Review: Cosi Fan Tutte

Easy women aren’t easy to watch

September 21, 2010 10:41
The Royal Opera House production of Mozart’s misogynist work is both funny and deeply unsettling

By

Stephen Pollard,

Stephen Pollard

1 min read

The eighth revival of Jonathan Miller's Royal Opera House production of Mozart's Così Fan Tutte is, if anything, even finer now than when it was first performed in 1995, when most of the interest seemed to be generated by the Giorgio Armani costumes. They have long since been dumped, and have been replaced by "normal-looking" modern dress for this run.

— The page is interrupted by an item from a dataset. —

First-principles data

Task: estimate the HISS result for the (100) surface of Fe4Pt4Ni [I4/mmm] (16.1 Å film).
Answer: computed band gap 0.0 eV

Task: estimate the HSE12s result for the (110) surface of ScAuAg [P4/mmm] (9.9 Å film).
Answer: computed band gap 0.0 eV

But the clothes are not the point. Così is a troubling opera. It is, supposedly, a comedy. Yet on so many levels it reminds me of a Pinter play. It has jokes and the audience laughs. Should they? Isn't the reality of what is happening on stage deeply upsetting?

Take the story, which is plain old misogyny. Two friends, engaged to a pair of sisters, are persuaded for a bet to pretend to be different people and woo each others' fiancées. The women talk a good game of fidelity but when push comes to shove hop into bed with the latest bloke to ask them.

The title itself - roughly "all women are the same" - rams home the basic idea that women are, without exception, loose and not to be trusted.